Article ID | Journal | Published Year | Pages | File Type |
---|---|---|---|---|
1517070 | Journal of Physics and Chemistry of Solids | 2008 | 6 Pages |
We have prepared lithium aluminum silicate (LAS) glasses of compositions (wt%) 10.6Li2O–71.7SiO2–7.1Al2O3–4.9K2O–3.2B2O3–2.5P2O5(LAS-P) and 10.6Li2O–71.7SiO2–7.1Al2O3–4.9K2O–3.2B2O3–1.25P2O5–1.25TiO2 (LAS-PT) by the conventional melt quench technique. P2O5 and TiO2 are added as nucleating agents to transform them into glass ceramics. We have studied the interdependence of different phases formed, microstructure, thermal expansion coefficient (TEC), and microhardness (MH) using X-ray diffraction (XRD), scanning electron microscopy (SEM), thermo-mechanical analysis (TMA), and MH (μ-hardness) measurements. The incorporation of TiO2, in addition to P2O5, greatly affects phase evolution and morphology, thereby affecting the thermo-physical properties.
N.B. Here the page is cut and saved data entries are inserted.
DFT results

rev-vdW-DF2 predicts that Sc3GaSi [Pm-3m] has a bulk modulus K of 60 GPa.

r2SCAN gives a sheet of InGe2SbS5 an avg. NN distance r_NN of 2.645 Å, a z_max − z_min of the atomic positions of 12.44 Å, a length of lattice vector a of 3.842 Å and a mean In-site bond distance (CN = 6) of 2.687 Å.

PBEsol gives Sr3FeN3 [P63/m] a magnetic moment per atom of 0.00 μB per atom.

Experimentally, GaAs (F-43m) has a shear modulus of 46.6 GPa and a Young's modulus of 118 GPa. MACE-MPA-0 (machine-learned potential) predicts that zinc-blende GaAs [F-43m] has a Hill-averaged shear modulus G_H of 33.22 GPa, a VRH-averaged elastic modulus E of 85.07 GPa and an energy relative to wurtzite of 0.04 meV per atom.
r2SCAN predicts that polar orthorhombic (Pca21) HfO2 with Mg on 3.12% of the cation sites and compensating vacancies on 1.56% of the O sites ((111) film at -2% biaxial strain, one quasi-random Hf31MgO63 cell) (remark: not checked against measurements) has a mean static permittivity (at fixed strain) of 20.4, a static permittivity normal to the film (at fixed strain) of 22.1, a mean optical permittivity of 4.65, a static permittivity along the long axis a (at fixed strain) of 18.1, a static permittivity along b (at fixed strain) of 21.5 and a static permittivity along the polar axis c (at fixed strain) of 21.6.

rev-vdW-DF2 predicts that CHCHC on Co(0001) has a shortest bond from adsorbate C to surface Co of 1.85 Å, a longest C-C bond length within the adsorbate of 1.44 Å and a longest C-H bond length within the adsorbate of 1.11 Å.

rev-vdW-DF2//r2SCAN+rVV10 predicts that tetrakis(dimethylamido)hafnium adsorbed on pristine Si–Co–Si trilayer-terminated CoSi2(111) (1.10 nm² cell) (remark: not checked against measurements) has a molecular adsorption energy (negative if bound) of -3.15 eV.

r2SCAN+rVV10 predicts that the reaction Ga(C2H5)3(g) + H* → Ga(C2H5)2* + C2H6(g) (exchange with a surface group; the molecule's C atom bonds to the surface group's H atom, and the rest of the molecule stays on the surface) at a surface N atom on H-passivated AlN(000-1) (H on three top atoms in four, 1.00 nm² cell) (remark: not checked against measurements) has an adsorption energy before reaction (negative if bound) of -1.82 eV, a reaction energy (from the separated reactants to the separated products) of -1.17 eV, a reaction energy (from the separated reactants to the adsorbed products, before desorption) of -1.46 eV and a desorption energy of the gaseous product of 0.30 eV.

r2SCAN gives the (111) ISF in fcc Au0.917Pt0.083 solid solution with random site occupancy (without segregation) (remark: this method missed its lab check) a fault energy of 50.7 mJ/m².

r2SCAN + T-matrix and Boltzmann transport predicts that As on Al's site in alpha-Al2O3 in R-3c (charge -2, As relaxed off the site, no free-carrier scattering, averaged over directions) (remark: this method missed its lab check on dopants that give free carriers; the defect's scattering is probably a little low) has a lattice thermal conductivity at 300 K (1e17 defects/cm³) of 39.5 W/(m K), a lattice thermal conductivity at 300 K (1e18 defects/cm³) of 39.2 W/(m K), a lattice thermal conductivity at 300 K (1e19 defects/cm³) of 36.7 W/(m K), a lattice thermal conductivity at 300 K (1e20 defects/cm³) of 25.6 W/(m K) and a lattice thermal conductivity at 300 K (1e21 defects/cm³) of 11.8 W/(m K).

optB88-vdW//rev-vdW-DF2 gives CH* → C* + H* on C-precovered Rh(111) (4.0 C atoms/nm²) (1.01 nm² cell) (remark: not checked against measurements) a reaction energy (each species adsorbed separately) of 0.79 eV.

ωB97M(2)//PBE0-D3(BJ) gives the gas-phase reaction NiF2 + H2 → NiHF + HF (remark: not checked against measurements; the saddle lies below the separated products; oxidative addition wasn't searched) an activation enthalpy at 298 K (one step, from separated reactants) of 81.1 kJ/mol.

Computed values

Crystal	Symmetry	System	Method	Remark	Result	measured
MgCu2Si	P63/mmc	-	MACE-MPA-0 (machine-learned potential)	-	shear modulus (Hill average) 16.02 GPa; Young's modulus (Hill average) 45.41 GPa; elastic constant C11 127.3 GPa; elastic constant C12 75.55 GPa; elastic constant C13 38.79 GPa; elastic constant C33 283.0 GPa	-
CdCl2	-	sheet, two layers, turned 180°, Cl over Cl	HSE06@PBE	-	calculated band gap 5.15 eV	-
hexagonal WTaN2	P-6m2	-	rSCAN	-	density of states within about 0.4 eV of the Fermi level 0.392 states/eV per atom	-
orthorhombic HfSiO4	Cmmm	-	PBEsol	-	calculated band gap 1.80 eV	HfSiO4 (amorphous): band gap 6.0 eV
orthorhombic ZnHgSeTe	Pmm2	-	PET-OMat-S+D3(BJ) (machine-learned potential)	-	formation energy -0.29 eV per atom	-
monoclinic Sn3HfSe4S4	Pm	4 + 4 superlattice	PBE+D3(BJ)	-	mean distance from S to its 3 nearest neighbours 2.591 Å; mean distance from Se to its 3 nearest neighbours 2.707 Å	-
orthorhombic In6PNAs4	Pmm2	1 + 1 superlattice	PBE+D3	doubtful	elastic Debye temperature 251.1 K	-
tetragonal Sn2TeSe	P4/mmm	-	PBE	-	volume 30.3 Å³ per atom	-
Computed values

When AlH3(NMe3) adsorbed on bare Ru(0001) (non-dissociative adsorption, θ = 0.99 nm⁻²) is calculated with rev-vdW-DF2, the length of the shortest adsorbate-to-surface Al-Ru bond is 2.44 angstrom.
We ran rev-vdW-DF2 on Al(CH3)F2 adsorbate on RuAl(100), Al-terminated and found that its d(Al_ads–Ru_surf), shortest is 2.59 angstrom, its d_min(Al_ads-Al_surf) is 2.70 angstrom, its d(F_ads–Al_surf), shortest is 1.88 angstrom, its intra-adsorbate Al–C bond length is 1.96 angstrom, its intra-adsorbate C–H bond length is 1.10 angstrom and its intra-adsorbate Al–F bond length is 1.84 angstrom.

Calculated properties

Crystal, Symmetry, Theory, Bulk modulus [GPa]
In3 N6 Sc2 Y1, No. 12, SevenNet-l3i5+D3(BJ) (machine-learned potential), 180
ordered Na0.75Li0.25H, No. 221, r²SCAN+D3(BJ)-ATM, 28
Co6 Pd1, No. 12, PET-OMat-S (machine-learned potential), 171
ordered In0.5Al0.5Te, No. 187, MACE-MPA-0+D3(BJ) (machine-learned potential), 24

SnGaAg (space group R3m) | r2SCAN+SOC | density of states within about 0.2 eV of the Fermi level: 0.368 states/eV per atom | mean Fermi velocity: 10.69 10⁵ m/s
cristobalite-type BPO4, +1.5% biaxial strain in the (110) plane, other dimensions held | GGA-PBEsol | energy relative to the unstrained cell: 2.400 meV/atom | mean in-plane stress, positive in tension: 2.573 GPa
B2 MgY | GGA-PBEsol | volume: 26.5 Å³/atom; vs experimental value: volume 27.37 Å³/atom (diffraction)
rock salt MgS (space group Fm-3m), -1% biaxial strain in the (001) plane | GGA-PBEsol (remark: without LO-TO splitting) | highest zone-center phonon frequency: 267 cm-1; vs experimental value: unstrained MgS (Fm-3m): highest zone-centre phonon 240 cm⁻¹ (infrared spectroscopy)
LiI (space group Fm-3m), +1% uniaxial strain along [001] | GGA-PBEsol | density: 4.303 g/cm³ | mean distance to the nearest neighbour: 2.944 Å | shortest distance from I to its first shell of neighbours: 2.944 Å | longest distance from I to its first shell of neighbours: 2.980 Å | mean transverse strain: -0.218 %; vs experimental value: unstrained LiI (Fm-3m): density 4.061 g/cm³ (single crystal, 298 K)
PdIr (space group P4/mmm) | PET-OMAD-S (machine-learned potential) | shear modulus (Hill average): 127.2 GPa | Young's modulus (Hill average): 330.9 GPa | highest zone-centre vibration of the computed cell: 238.3 cm⁻¹ | energy of mixing from Pd and Ir in the Fm-3m structure: 174.0 meV/atom | Poisson's ratio (Hill average): 0.301 | longitudinal speed of sound in a polycrystal: 5.055 km/s
cubic BAs (space group F-43m), +1.6% biaxial strain in the (111) plane, other dimensions held | optB88-vdW | mean electron effective mass: 0.31 m_e
NiAs-type CuSn | PW91 | volume: 19.5 Å³/atom; vs experimental value: volume 19.33 Å³/atom (diffraction)
D022 VAl3 (space group I4/mmm), +1.5% uniaxial strain along [110] | GGA-PBEsol | mean Fermi velocity: 2.103 10⁵ m/s | energy relative to the unstrained cell: 2.914 meV/atom | uniaxial stress, positive in tension: 4.216 GPa
perovskite MgKF3 (space group Pm-3m) | HSE03 | calculated band gap: 9.26 eV
zinc-blende BeSe (space group F-43m) | GGA-PBE | volume: 17.4 Å³/atom
delafossite GaAgO2 (space group R-3m) | PET-OMat-S (machine-learned potential) | volume: 12.5 Å³/atom; vs experimental value: GaAgO2 (Pna21): volume 13.59 Å³/atom (293 K, diffraction)
α-CsCl (space group Pm-3m), at 6 GPa | PET-OMAD-S (machine-learned potential) (remark: without LO-TO splitting) | highest zone-center phonon frequency: 154 cm-1; vs experimental value: CsCl (Pm-3m): highest zone-centre phonon 101 cm⁻¹ (film, far-infrared transmission)
Rb (space group Im-3m) | LDA | density of states within about 0.2 eV of the Fermi level: 0.812 states/eV per atom | mean Fermi velocity: 7.315 10⁵ m/s | Drude plasma energy (mean over directions): 4.279 eV | resistivity times mean free path, ρλ (mean over directions): 20.75 10⁻¹⁶ Ω m²; vs experimental value: plasma energy 3.65 eV (from optical plasma edge, core polarisation neglected)
TiBr2 (space group Fm-3m) | LDA | largest spin moment on one atom: 1.414 μB
Al4As3Sb (space group I-42m) | GFN1-xTB (tight binding) | volume: 22.6 Å³/atom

Crystal & Space group & Case & Functional & Remark & Result & lab value \\
\hline
Sc3Al & I4/mmm & - & HSE06 & - & atomic volume 22.1 A^3/atom & - \\
Zr2S4Br3Cl & P1 & - & DD-r2SCANH & - & calculated lowest direct bandgap 3.086 eV & - \\
SrCo2Ge2 & I4/mmm & - & HSEsol & - & atomic volume 16.7 A^3/atom & - \\
Ba2PtSe & P4/mmm & - & WC+SOC & doubtful & directionally averaged hole effective mass (harmonic mean) 0.378 m0 & - \\
K2Cd2OSe2 & C2/m & +3% biaxial strain in the (010) plane & LDA & - & strain energy E_s 7.462 meV/atom; average in-plane stress (tensile positive) 1.625 GPa & - \\
Mg4SSeTe2 & R3m & - & r2SCAN+SOC & - & calculated lowest direct bandgap 1.944 eV & - \\
MgZn2O3 & Imm2 & - & PBEsol & - & formation energy per atom -1.87 eV atom⁻¹ & - \\
YRuO3 & Pnma & - & MS-PBEl & - & DOS within ~0.4 eV of E_F 0.426 states/eV per atom; spin polarization near E_F -52.36 %; maximum atom-resolved spin moment 0.761 μB & ordered moment 0.33 μB (for Ru, 1.7 K, neutron powder diffraction) \\
Sr2ScNbO6 & Fm-3m & - & PBEsol & - & ε(0) 235.2 & - \\
ScIn4N5 & I-4m2 & - & PBEsol & - & atomic volume 15.2 A^3/atom & - \\
InAlSi2 & P4/mmm & - & LDA & - & atomic volume 17.9 A^3/atom & - \\
Hf2Pt2ZnHg & C2/m & - & HSE06 & - & lowest ω_opt(Γ) (< 0 if imaginary) 57.78 cm^-1 & - \\
BClBrI & P21/m & - & HSE06+D3 & - & atomic volume 36.6 A^3/atom & - \\
TiCu3 & P63/mmc & on the lattice of TiRh3 & PBEsol & - & bulk resistivity at room temperature 56.4 μΩ·cm & - \\
KLi2Sb & Amm2 & - & HSE06 & - & m_e* 0.24 m0 & - \\
Cd3HgZn2Te6 & P3m1 & at 1.5 GPa & HISS+SOC & - & calculated band-gap energy 1.20 eV & - \\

DFT results

triclinic AsF4 in P1, No. 1, under 6 GPa
functional: evGW0@r2SCAN
calculated lowest direct bandgap: 8.882 eV

rhombohedral KNa2Au3P2 in R-3m, No. 166
functional: HSE06
calculated lowest direct bandgap: 1.213 eV

Mo3Ge2Si4 in C222
functional: HSE06
calculated lowest direct bandgap: 0.975 eV

tetragonal K2TeO4 in I4/mmm, No. 139, constrained to the Rb2TeO4 lattice
functional: r2SCAN
calculated lowest direct bandgap: 2.352 eV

compound	symmetry	case	theory	surface formation energy [J/m2]
Tl2Ta3NbO11	C2/c	(011) surface	r²SCAN	0.9
Fe5CoB2(1 1 1) surface	Pmn21	-	r²SCAN	2.5
PbSn3O8(2 0 1) surface	P2/m	-	r2SCAN+rVV10	1.4
Ba3Y4O9(10-17) surface	R3	-	r²SCAN	1.1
{"compound": "Mg₇In", "space_group": "C2/m", "system": "neutral In vacancy defect (VIn), simulation box of 32 atoms", "method": "r²SCAN", "near-Fermi-level density of states (DOS, window half-width ≈ 0.4 eV) [states/eV per atom]": 0.404}
{"compound": "Al₃Ga₃PAs₅", "space_group": "R3", "method": "HSE06", "E_f [eV/atom]": -0.55}
{"compound": "HfZr₂TiSi₈", "space_group": "Amm2", "system": "Ta-on-Zr substitution (TaZr), sublattice concentration 1/8", "method": "PBEsol", "substitutional energy [eV]": 1.19}
{"compound": "Sr2Ca2Pt2Pd", "space_group": "R3m", "method": "LDA", "remark": "doubtful: it includes the strain energy of another functional's geometry", "energy of mixing ΔE_mix (reference states: Ca₄Pt₂Pd and Sr₄Pt₂Pd, both in space group R3̄m) [meV per atom]": 23.32}
{"compound": "MgBi₂O₄", "space_group": "C2/m", "method": "r²SCAN+D4", "atomic volume [Å^3/atom]": 14.8}
{"compound": "IrIn(010) surface", "space_group": "C2/m", "system": "film thickness 8.9 Å", "method": "r²SCAN+SOC", "remark": "doubtful: it includes the strain energy of another functional's geometry", "surface energy [J/m2]": 1.30}
{"compound": "Ba2SrPt7B2", "space_group": "C2/m", "system": "neutral Ba vacancy, 36-atom cell", "method": "r²SCAN+rVV10", "near-Fermi-level density of states (DOS, window half-width ≈ 0.4 eV) [states/eV per atom]": 0.271}
{"compound": "La₂AgGa₁₀", "space_group": "C2/m", "system": "Zn-on-Ga substitution (ZnGa) (site 1 of 4), sublattice concentration 1/40", "method": "PBEsol", "near-Fermi-level density of states (DOS, window half-width ≈ 0.4 eV) [states/eV per atom]": 0.297}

Computed values

formula	symmetry	system	functional	remark	result
C12H8N2Te4	P-1	P = 0.5 GPa	r2SCAN+D3(BJ)	-	a 3.427 Å; b 9.067 Å; c lattice constant 10.75 Å; crystallographic density D_x 3.514 g/cc; mean nearest-neighbour (NN) spacing 1.346 Å; d_min(Te–first shell) 1.713 Å
Ti3Mo4	I4/mmm	-0.8% equibiaxial strain in (001)	HSE	-	density of states within about 0.2 eV of the Fermi energy 0.744 states/eV per atom; strain energy 2.096 meV atom⁻¹; average of the two in-plane principal stresses (tension taken as positive) -2.953 GPa
ZrCoNiZn	F222	-3% biaxial strain in the (110) plane	GGA-PBEsol	doubtful: it relaxed to a cell whose proportions differ from the given one's by over 8%	density of states within about 0.2 eV of the Fermi energy 0.683 states/eV per atom; Fermi velocity averaged over the Fermi surface 3.588 10⁵ m/s; strain energy 2.029 meV atom⁻¹; average of the two in-plane principal stresses (tension taken as positive) -1.020 GPa
Sr2Sc2O5	P4/mmm	-1% uniaxial strain along [100]	LDA	doubtful	hole effective mass (harmonic mean over directions) 1.162 m_e
Pt2NiPdS8	P-1	-	MACE-MPA-0 (machine-learned potential)	doubtful: it includes the strain energy of another functional's geometry	formation enthalpy -0.24 eV/atom
Li2AgF3	P-3m1	P = 6 GPa	HSE	-	volume change -7.044 %
GeSiCSn	I212121	uniaxial strain ∥ [010]: +2%, transverse dimensions constant	evGW@r2SCAN	-	calculated energy gap 0.92 eV
Ti2Rh	I4/mmm	P = 2.5 GPa	r2SCAN+SOC	-	volume per atom 15.0 Å3/atom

Its presence resulted in the formation of only lithium disilicate phase in LAS-PT samples as compared to lithium disilicate and quartz in LAS-P samples on heat treatment at 820 °C. This produced low-aspect-ratio plate-like crystallites in LAS-PT vis-à-vis granular microstructure in LAS-P. Consequently due to the combined effect of both phase formation and morphology a single-phase glass ceramic with overall higher MH, TEC, and glass transition temperature (Tg) is produced.